In an age of rapid technological advancement and on-demand information, it might come as a shock that mineral royalties fraud persists. Despite commonsense financial regulations and careful monitoring of drilling, excavation and distribution activities, many extraction firms continue to use underhanded or blatantly illegal tactics to increase their earnings and defraud the landowners with whom they work. While the vast majority of these businesses are on the up-and-up, landowners who wish to sell or lease valuable mineral rights must take precautions to ensure that they're fairly compensated for their holdings.
This is one of the oldest tricks in the book. Since the long-ago gold rush days, unscrupulous entrepreneurs have enticed unsuspecting prospectors or land-buyers with supposedly mineral-rich parcels that they have no right to sell. In the lightly regulated "old days," these claims were often manufactured out of thin air: Sellers would offer government-owned squares of land from which buyers would shortly be evicted.
These days, so-called illegitimate title fraud is more sophisticated. It's common for property sellers to overstate the bounds of their lots or fail to inform prospective buyers that they lack the mineral rights to the parcels in question. Buyers who believe that they're securing surface and mineral rights might be shocked to learn that they have no right to exploit what's in the ground.
Illegally Frozen Leases
Mineral leases expire after pre-determined periods of time. During periods of market volatility, extraction companies that expect metal or energy prices to rise may freeze the leases on the parcels that they own in order to "lock in" favorable terms. Naturally, this can result in larger profits for them and smaller royalty payments for landowners. While there is some confusion as to the legality of this practice, many courts have sided with landowners who have been cheated in this manner.
Horizontal Drilling Without Permission
Sadly, technological advances have made this type of mineral royalties fraud more feasible. Over the past couple of decades, extraction companies have perfected "horizontal drilling" techniques that permit drilled wells to tap hydrocarbon deposits within a radius of two or more miles. While extraction firms are required to reach agreements with all of the landowners that might be affected by a horizontally drilled well, it's relatively easy to bypass this rule. Many landowners who have refused to sell or lease their mineral rights to unscrupulous firms have fallen victim to outright theft.
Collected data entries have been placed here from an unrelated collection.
compound & space group & system & theory & remark & result \\
\hline
Ag2MgGeSe4 & I-4, #82 & substitutional boron impurity at the germanium site (B_{Ge}) & an ML model of the study of a defect (r2SCAN+rVV10, against HSE06's band edges) & further charges may be stable & ΔHf of the defect at EF = E_VBM + Eg/2 in its most favorable growth limit 0.76 eV \\
Fm-3m CaO(100) on P3121 Se(10-10) & - & - & ML-r2SCAN+rVV10 & this method failed a lab check & interface separation energy 0.41 J/m2 \\
Pt (111)/TbHg (110) & - & - & ML-r2SCAN+rVV10 & this method failed a lab check & interface separation energy 4.20 J/m2 \\
Mg2SnN2Te & I-4m2, #119 & (116) face & ML-r2SCAN+rVV10 & - & E_vac − E_VBM 5.11 eV \\
Ag4P2S7 & C2/c, #15 & substitutional bromine impurity at the sulfur site (Br_{S}), in the growth regime where the defect forms most readily & ML-r2SCAN with HSE06 band edges & further charges may be stable & formation energy ΔEf with the Fermi level at the center of the bandgap 1.45 eV \\
interface of LaY0.25Al0.75O3 with Bi0.5Y0.5ScO3, strained to La0.5Bi0.5Ga0.75Sc0.25O3 (001) & - & - & an ML model of a dielectric-dependent hybrid + SOC & this method failed a lab check & conduction band step from the first layer to the second layer -1.14 eV \\
interface of Ga0.8125Al0.1875As with In0.5Al0.4375Ga0.0625As, strained to In0.25Al0.75P (001) & - & - & ML-HSE06 + SOC & this method failed a lab check & conduction band step from the first layer to the second layer -0.21 eV \\
Bi2Au & P-3m1 & Bi and Au on each other's sites, charge: 0 & ML-r2SCAN+rVV10 & - & swap energy ΔE_swap for two nearby atoms 0.70 eV \\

A fitted model's guesses for materials that may not exist:

Crystal; Space group; System; Functional; Swap energy ΔE_swap for two nearby atoms [eV]
K4YDy3Te8; P4bm; Dy and Y on each other's sites, charge: 0; ML-r2SCAN+rVV10; -0.13
Ni₇CuSi₈; P1̄; single Ni ↔ Cu site swap, charge: 0; ML-DFT (r2SCAN); 0.11
PbS₃O₁₀; Pbcn; single S ↔ Pb site swap, charge: 0; ML-DFT (r2SCAN); 4.78
Hf₆C₄As; Cmcm; single As ↔ Hf site swap, charge: 0; ML-DFT (r2SCAN); 7.41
Predictions of a model fitted to DFT.

Calculations on a dilute V solute in Sb (R-3m) with ML-r2SCAN+rVV10 yield a solution energy E_sol (elemental solute reference) of 1.04 eV.

Calculations on Pt3Si/β-Ga2O3 (100) with ML-r2SCAN with HSE06 band edges (remark: this method failed a lab check) yield an electron Schottky barrier of 0.76 eV.

With ML-r2SCAN+rVV10, we obtain for the CoAl (110)–ZrO2-terminated cubic perovskite-type BaZrO3 (001) interface (remark: this method failed a lab check) a work of separation of 1.27 J/m².

With ML-r2SCAN+U, we obtain for MgZnSrF6 (P42nm) (remark: without LO-TO splitting) a top zone-centre optical mode of 527 cm^-1.

With ML-r2SCAN meta-GGA, we obtain for SiO2 with a HfFe overlayer (remark: a learned potential made the glass; this method failed a lab check) an effective work function of 3.71 eV.

Calculations on the InS homobilayer with ML-r2SCAN+rVV10 (remark: this method failed a lab check) yield a work of separation of 0.244 J/m².

With ML-r2SCAN and HSE06, we obtain for Cu3La7O13Br (F-43c) a high-frequency relative permittivity of 4.36.

Calculations on C4H6CuO5 (Pmn21) with ML-r2SCAN+rVV10 yield an estimated band gap of 1.67 eV.

With ML-r2SCAN with hybrid band edges, we obtain for amorphous Sm0.9Ge0.1O1.55 on 4H-SiC (remark: a learned potential made the glass; this method failed a lab check; 4f levels left out) an electron barrier height of -0.13 eV.

Calculations on RhAs/GaN (10-10) with ML-r2SCAN with HSE06 band edges (remark: this method failed a lab check) yield an electron Schottky barrier of 1.19 eV.

Calculations on a dilute Se impurity in alpha-elemental chromium with ML-r2SCAN meta-GGA yield a solution energy E_sol (elemental solute reference) of 1.61 eV.

With ML-r2SCAN meta-GGA, we obtain for the (001) facet of Au3Ni8Y2 (C2/m) a work function of 4.45 eV.

With ML-r2SCAN meta-GGA, we obtain for CrAl2InS6 (Pmn21) a κL (avg., isotopically pure, 300 K, r2SCAN-BTE) of 5.8 W m-1 K-1.

With ML-r2SCAN+rVV10, we obtain for Ba25Si10Ge15C4N6 (Pmc21) an estimated band gap of 0.06 eV.

With ML-HSE06 + spin-orbit coupling, we obtain for Al0.625Ga0.375As0.3125P0.6875/AlAs on GaAs(110) (remark: this method failed a lab check) a CBO (AlAs − Al0.625Ga0.375As0.3125P0.6875) of 0.00 eV.

Calculations on PtSi (100) (Pnma)/Li (110) (Im-3m) with ML-r2SCAN+rVV10 (remark: this method failed a lab check) yield a work of separation of 2.63 J/m².

Calculations on amorphous Ge31Si10Se37Te22 with an ML model of a learned potential yield a ρ of 4.44 g/cm^3.

Calculations on the (100) facet of Pt5HfSi (P4/mmm) with ML-RPBE yield an energy of adsorption of CO (GGA-RPBE) of -1.29 eV.

With ML-r2SCAN meta-GGA, we obtain for SrGe/AlN (10-10) an interfacial energy σ of 1.72 J/m².

With ML-r2SCAN meta-GGA, we obtain for Al7TlZn4S16 (I-4) a ΔEf of -1.09 eV/atom.

With ML-r2SCAN meta-GGA, we obtain for the (111) facet of Au7Pt (Fm-3m) a surface formation energy of 1.00 J/m².

With ML-r2SCAN meta-GGA, we obtain for Ga2Ni4Ca3 (C2/m) a G of 29.7 GPa.

With ML-r2SCAN+rVV10, we obtain for the monolayer BiOCl/ZrC (100) interface a Wad (unrelaxed) of 0.39 J/m².

Calculations on amorphous magnesium scandium silicon oxynitride (Sc/(Mg+Sc+Si) = 0.28, Si/(Mg+Sc+Si) = 0.22, N/(N+O) = 0.18) with ML-r2SCAN meta-GGA (remark: a learned potential made the glass) yield an energy of formation per atom of -2.74 eV/atom.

# A fitted model's guesses for possibly hypothetical materials (not first-principles results)

Calculations on Cu2SnTeS2 in P212121 with ML-DFT (r2SCAN) yield a mean lattice thermal conductivity with one isotope of each element at 300 K by the Boltzmann equation in r2SCAN of 3.14 W/(m K).
Calculations on La2O3–SiO2–Y2O3 glass (42.9 mol% La2O3, 49.6 mol% SiO2, 7.5 mol% Y2O3) with ML-DFT (r2SCAN) (remark: a learned potential made the glass) yield a formation energy of -3.47 eV/atom.
Calculations on amorphous Fe52Ta48 oxide with ML-r²SCAN with HSE06's shift (remark: a learned potential made the glass; this method failed a lab check) yield an estimated Tauc gap of 4.26 eV.
With ML-r²SCAN+rVV10, we obtain for a Rh(001)/Mo-ended tungsten carbide-structured MoC(0001) stack (remark: this method failed a lab check) a work of separation of 5.89 J/m².
Calculations on N_O in M-type holmium tantalate with ML-hybrid DFT (HSE06) (remark: further charges may be stable; 4f levels left out) yield a transition level above valence band (0/-1) of 1.92 eV.
Calculations on ScSi2 in I4/mmm with ML-DFT (r2SCAN) yield a plasma frequency of 6.32 eV.
Calculations on the a-SiO2/a-HfO2 interface with Pr–Ge oxide interlayer (cation ratio 75:25) with ML-DFT (r2SCAN) (remark: a learned potential made the glass; this method failed a lab check; the HfO2 is largely crystalline) yield a threshold shift of -0.486 V.
With ML-r²SCAN and r²SCAN+rVV10, we obtain for Na3AlGa2Sn2GeP6 in R3 an electronic permittivity of 9.9.
With ML-r²SCAN+rVV10, we obtain for C8H14I2N2 in Cmce a hole mass of 2.73 m_e.
Calculations on ordered In0.5Ga0.5F3 in P-1 with ML-r²SCAN+U and HSE06 yield an electronic permittivity of 2.20.
With ML-DFT (r2SCAN), we obtain for the Sc–V exchange defect in VSc in Pmma (charge: 0) an energy to exchange two nearby atoms of 1.00 eV.
Calculations on Ta2C (tantalum hemicarbide) in P2/c with ML-DFT (r2SCAN) (remark: without LO-TO splitting) yield a highest zone-center phonon of 692 cm-1.
Calculations on Ta2O5–WO3–SiO2 glass (46 mol% Ta2O5, 29.2 mol% WO3, 24.8 mol% SiO2) with ML-r²SCAN with HSE06's shift (remark: a learned potential made the glass; this method failed a lab check) yield an estimated Tauc gap of 4.35 eV.
Calculations on Ga and P on each other's sites in LiYGaPN4 in I-4 (charge: 0) with ML-DFT (r2SCAN) yield an energy to exchange two nearby atoms of 1.74 eV.
Calculations on ScPtGe in P63mc with ML-r²SCAN, quasi-harmonic to first order yield a mean linear thermal expansion at 300 K by r2SCAN of 11.0 10⁻⁶/K.
With ML-r²SCAN+rVV10, we obtain for an Al(111)/CrB-structured TaB(111) stack (remark: this method failed a lab check) a work of separation of 3.29 J/m².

Sampling Malfeasance and Suspect Claims
Technology also makes it easier to misrepresent the nature of a given vein or pool of minerals. Landmen who work for profit-hungry extraction companies may cherry-pick from core samples to convince landowners that they own the rights to unusually rich mineral reserves. They may also make questionable claims about proprietary extraction processes that promise incredible returns. Landowners who sell or lease their mineral rights on the basis of such claims may be disappointed by the actual production figures that result.
Landowners who fear this type of mineral royalty fraud should retain a third-party professional with adequate qualifications to evaluate extraction companies' yield-related claims and perform an independent analysis of the parcel in question. In fact, experts encourage anyone who wishes to sign a royalty lease to take this additional step before making any firm commitments.
Some fraudsters take a more direct approach. Since royalty distribution calculations require fairly advanced math and employ non-intuitive concepts, they can be hard for average landowners to verify. It's relatively easy for accounting pros to conceal production or use questionable cost-basis calculations to reduce the net royalty payments that landowner-lessors receive for their properties' minerals. Landowners should always secure independent verification of any royalty-related financial statements that they receive.
It's clear that mineral royalties’ fraud is alive and well. This broad category of malfeasance manifests itself in many different ways. While it's easy to see some types of fraud coming from miles away, others may be more insidious. Landowners have every right to protect their birthright and secure their just rewards.